Mark Sedwill

Ministers must get the Defence Investment Plan right

John Healey and Pete Hegseth (Credit: Getty images)

The speech by Pete Hegseth, the US Defense Secretary, to Singapore’s Shangri-La Dialogue was addressed to a Pacific audience. His sharpest messages, however, were for Europe, and especially for a British Government that still hasn’t explained in practice how it plans to deliver the political commitments made a year ago in the Strategic Defence Review (SDR).

Healey claimed that talking too much and delivering too little has now changed. The Defence Investment Plan is where that claim gets tested

‘Push-up Pete’ – who ostentatiously styles himself the Secretary of War – is a controversial figure. European governments have found it convenient to dismiss him. That is a mistake. Hegseth came to Singapore to unveil the US National Defense Strategy. The priorities: homeland security, the Western Hemisphere, the Indo-Pacific. The message to Europe is explicit, substantive and, whomever occupies the White House next, enduring.

‘We need partners, not protectorates’ is not a statement that America is abandoning NATO. But it is an unambiguous warning. NATO as a protected enterprise, where Europeans shelter under American security guarantees while managing defence budgets for domestic political convenience, is finished.

Trump has set 3.5 per cent of GDP as the new American benchmark for defence spending. Hegseth dismissed NATO’s existing 2 per cent target as ‘freeloading’. Those who reach the new threshold become “model allies’, moved to the front of the queue for arms sales, intelligence sharing and industrial collaboration. Those who do not will face a “clear shift in how we do business’. This is not a threat. It is a description of American policy likely to outlast the current administration.

The message to Britain was personal. ‘As my friend John Healey knows,’ Hegseth said, ‘I’m probably the most blunt with our closest friends about what their capabilities are and where they need to be’.

Later, announcing alongside Hegseth and Australia’s Richard Marles that the three nations will invest in a fleet of underwater drones, Healey admitted: ‘For too long with AUKUS, we talked too much and delivered too little. That has now changed’. It is a welcome commitment. But the self-indictment cuts wider. Talking too much and delivering too little is also a serviceable description of British defence policy since the SDR.

The still-unpublished Defence Investment Plan – intended to lay out how the SDR’s strategic objectives will be met – is the place to prove otherwise. But only if the Government gets it right.

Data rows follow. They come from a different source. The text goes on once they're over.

Calculated properties

Crystal & Space group & System & Theory & Computed energy gap [eV] & observed \\
\hline
rhombohedral O3 Sc1 Y1 & R$\bar{3}$ & - & HSE06 & 6.09 & O3 Sc1 Y1 (amorphous): band gap = 6.0 eV (film) \\
hexagonal Mo1 N1 & P6$_3$/mmc & strained +3% in shear between [0001] and [11$\bar{2}$0] & HSE12 & 0.00 & unstrained Mo1 N1 (hexagonal, ordered, P63mc): band gap = 0 eV (a metal, no gap) \\
CaGa2Se2Te2 & Cccm & +1.2% biaxial strain in the (001) plane & B3LYP & 2.11 & - \\
orthorhombic Ca3 O1 Si1 & Imma & uniaxial [100] strain of -1% & evGW@r2SCAN & 0.93 & unstrained Ca3 O1 Si1 (Imma): band gap = 0.87 eV (powder, diffuse reflectance) \\
trigonal Hg1 Se7 Te1 Zn7 & P3m1 & uniaxial [0001] strain of +1% & AM05 & 0.22 & - \\
B1 AlN & - & -3% strain along [110], no Poisson relaxation & r2SCAN & 5.26 & unstrained AlN (P63mc): band gap = 6.1 eV \\
trigonal Fe3 Ni2 Pt1 & P3m1 & - & HSE06 & 0.00 & - \\
rhombohedral Ge5 Te6 & R$\bar{3}$m & biaxially strained by -1% in the (0001) plane & optB88-vdW & 0.00 & - \\
trigonal Al1 Sn1 Te3 & P$\bar{3}$1m & in the unit cell of AlGeTe$_3$ & HSE06+D3(BJ) & 0.90 & - \\
orthorhombic C4 Mo1 Si3 & Amm2 & 6 GPa & M06-SX & 0.00 & - \\
trigonal O9 Sb2 Sr3 Zn1 & P$\bar{3}$m1 & - & HSE06 & 2.44 & - \\
tetragonal Ag2 Mg1 Se4 Sn1 & I$\bar{4}$2m & under biaxial strain of +1.5% in the (110) plane, other dimensions fixed & vdW-DF2 & 0.00 & - \\
beta-GaSe & P63/mmc & +0.5% uniaxial strain along [0001] & B3LYP & 2.22 & unstrained GaSe (P63/mmc): band gap = 2.0 eV \\
tetragonal Se3 Ta4 Te1 Ti4 & I4mm & - & HSE06+D3(BJ) & 0.00 & - \\
PdSe & R-3m & - & vdW-DF2 & 0.00 & PdSe (B34, P42/m): band gap = 0.2 eV (polycrystal, thermal gap, n-type) \\
hexagonal Ge1 Ni1 Y1 & P6$_3$/mmc & - & AM05 & 0.00 & - \\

The MoD is locked in a battle with the Treasury over the spending trajectory from the current 2.6 per cent. Meanwhile, genuine strategic choice is being resisted in favour of the traditional ‘balanced force”: everything, everywhere, all at once. When I asked in Parliament what new capabilities the 1.5 per cent resilience commitment would actually deliver (rather than re-labelling existing activity to satisfy NATO definitions) the minister could not name a single example. That is headline management, not defence planning.

Hegseth framed America First as realism: national interest correctly understood. The United States is a continental economy: trade amounts to roughly a quarter of GDP and America largely produces what it consumes. In truth, America First is retrenchment, ceding influence as China steadily advances its trade and tech agenda worldwide, but the American economy can prosper behind a protectionist perimeter with cheap energy and light-touch regulation.

That calculus leads Britain to a very different posture. Trade amounts to two-thirds of UK GDP. Ninety-five per cent of Britain’s international data travels through undersea cables. Almost half our energy is imported. As I once explained to a sceptical President Trump, Global Britain is not a moralising slogan. It is the British national interest: the position of an island economy that cannot opt out of the world.

Since February, Iran’s closure of the Strait of Hormuz has disrupted a fifth of the world’s oil and LNG, plus fertiliser and other essentials. Over three-quarters of world trade moves by sea. A third of that passes through the Malacca and Taiwan Straits. The Bab al-Mandab, Suez and Panama are equally critical chokepoints. Trade, data and energy networks are the arteries of an island nation’s economy. Trump has warned that a less-exposed America will not keep them open alone.

The good news is that Britain can meet both our NATO commitments and our global interests – if the Government is prepared to make real choices. Our critical contribution to the Alliance is on the northern flank: maritime, amphibious, air and land forces keeping the North Atlantic and High North open against Russian aggression, while holding Russia’s strategic forces in their Arctic bases at risk. That integrated capability translates directly to the Gulf, the Indo-Pacific and wherever the next Hormuz crisis erupts.

Delivering it means confronting legacy force structures, reversing the erosion of our armed forces through years of cuts to training, maintenance and ordnance, and investing seriously in the technologies of modern warfare that Ukraine has deployed to such effect.

Hegseth closed with the motto of his first platoon: ‘Those who long for peace must prepare for war’. The insight is as old as organised warfare. Healey claimed that talking too much and delivering too little has now changed. The Defence Investment Plan is where that claim gets tested.

Publish it. Soon. But more important: get it right.